Task goal
In the thread on PySpark aggregation below, what does the reply say PySpark does not yet support?

Text passage START

1

I have a pyspark dataframe that I am grouping by one column, and then I would like to apply several different aggregation functions, including some custom ones, to different columns. So basically what I'd like to do is this (I know the syntax is all wrong, it's just an illustration of what I'd like to do):

fraction  = UserDefinedFunction(lambda x: sum(x)*100/count(col4),DoubleType())
exprs = {x: "sum" for x in [col1,col2,col3]; x: "avg" for x in [col1,col3]; x: "fraction" for x in [col1,col2]}


df1 = df.groupBy(col5).agg(*exprs)

I tried different versions of this, such as agg(sum(df.col1,df.col2,df.col3), avg(df.col1,df.col3), fraction(df.col1,df.col2)), but nothing works.

I'd appreciate your help!

desertnaut
  • 57,590
  • 26
  • 140
  • 166
user3490622
  • 939
  • 2
  • 11
  • 30

1 Answers1

1

Aggregations can be defined as a list and then used with star operators to unpack the list for agg(). In case of custom functions - unfortunatelly pyspark does not support writing User Defined Aggregation Functions yet (see this answer), but in your case you can just combine standard functions to achieve the same effect:

fraction = lambda col: sum(col) / count('col4')
aggs = [sum(x) for x in ['col1', 'col2', 'col3']]  \
    + [avg(x) for x in ['col1', 'col3']] \
    + [fraction(x) for x in ['col1', 'col2']]

df1.groupBy('col5').agg(*aggs).show()
Mariusz
  • 13,481
  • 3
  • 60
  • 64

Text passage END
Data block START

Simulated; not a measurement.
{"formula": "Y6BiSe5", "space_group": "C2/m", "property": "plasma frequency and Fermi velocity", "method": {"name": "r²SCAN+rVV10", "program": "The DFT code and BoltzTraP2 26.3.1", "known_error": "In our tests on 28 metals, its plasma frequencies missed the measured ones by 13% in the median and were mostly too high, most of all in the magnets Fe and FeSn, at 1.7 and 2.6 times the measured."}, "notes": ["BoltzTraP2 interpolated the bands from 4319 irreducible k-points. The sums over the Fermi surface are at 300 K, without spin–orbit coupling. The plasma frequency is Drude's, unscreened. All electrons are taken to have one mean free path λ, which isn't calculated. Correlations that make electrons heavier are left out."], "values": {"plasma_frequency_eV": 3.7, "rms_fermi_velocity_1e5_m_per_s": 5.47, "resistivity_times_mean_free_path_1e-16_ohm_m2": 21.0, "lowest_plasma_frequency_eV": 3.26, "highest_plasma_frequency_eV": 3.91, "resistivity_times_mean_free_path_along_best_axis_1e-16_ohm_m2": 19.2, "resistivity_times_mean_free_path_along_worst_axis_1e-16_ohm_m2": 25.6}, "structure": {"cell": {"a": 7.136, "b": 12.372, "c": 7.174, "beta": 109.49}, "sites": [["Y", "4i", 0.2608, 0, 0.7395], ["Y", "8j", 0.2379, 0.3273, 0.7338], ["Bi", "2a", 0, 0, 0], ["Se", "2d", 0, 0.5, 0.5], ["Se", "4g", 0, 0.332, 0], ["Se", "4h", 0, 0.1603, 0.5]], "relaxed_in": "r²SCAN+rVV10", "starting_structure": "a calculated one from the Alexandria database"}, "ground_state": {"method": "r²SCAN+rVV10", "program": "dft", "energy_above_hull_meV_per_atom": 17, "magnetic_order": "none"}, "notes_on_the_results": {"notes": ["The plasma frequency is 3.91 eV normal to the bc plane, 3.90 along b and 3.26 along c, with a root mean square of 3.70. On their own k-mesh, these sums have 0.44 states per eV and atom at the Fermi level.", "The resistivity times λ is 19.2 × 10⁻¹⁶ Ω m² at 5° from the normal to the bc plane, 19.3 along b and 25.6 at 5° from c, with a harmonic mean of 21.0."]}, "run_times": {"this_property": ["r²SCAN+rVV10 single point with band energies, 11 runs (12 atoms, 180 k-points): from 16 s (bands at 88 k-points) to 70 s (bands at 1,440 k-points) on 16 vCPUs (AMD EPYC), summing to 7.6 min.", "BoltzTraP2, band interpolation and Boltzmann transport, 4 runs (12 atoms, 6 bands): from 4 s (88 irreducible k-points) to 10 s (1,550 irreducible k-points) on 4 vCPUs (AMD EPYC), summing to 23 s.", "BoltzTraP2, band interpolation and Boltzmann transport (12 atoms, 6 bands, 4,319 irreducible k-points): 54 s on 32 vCPUs (AMD EPYC).", "Together these used 2.5 vCPU-hours."]}}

Data block END

Exercise result
Writing User Defined Aggregation Functions.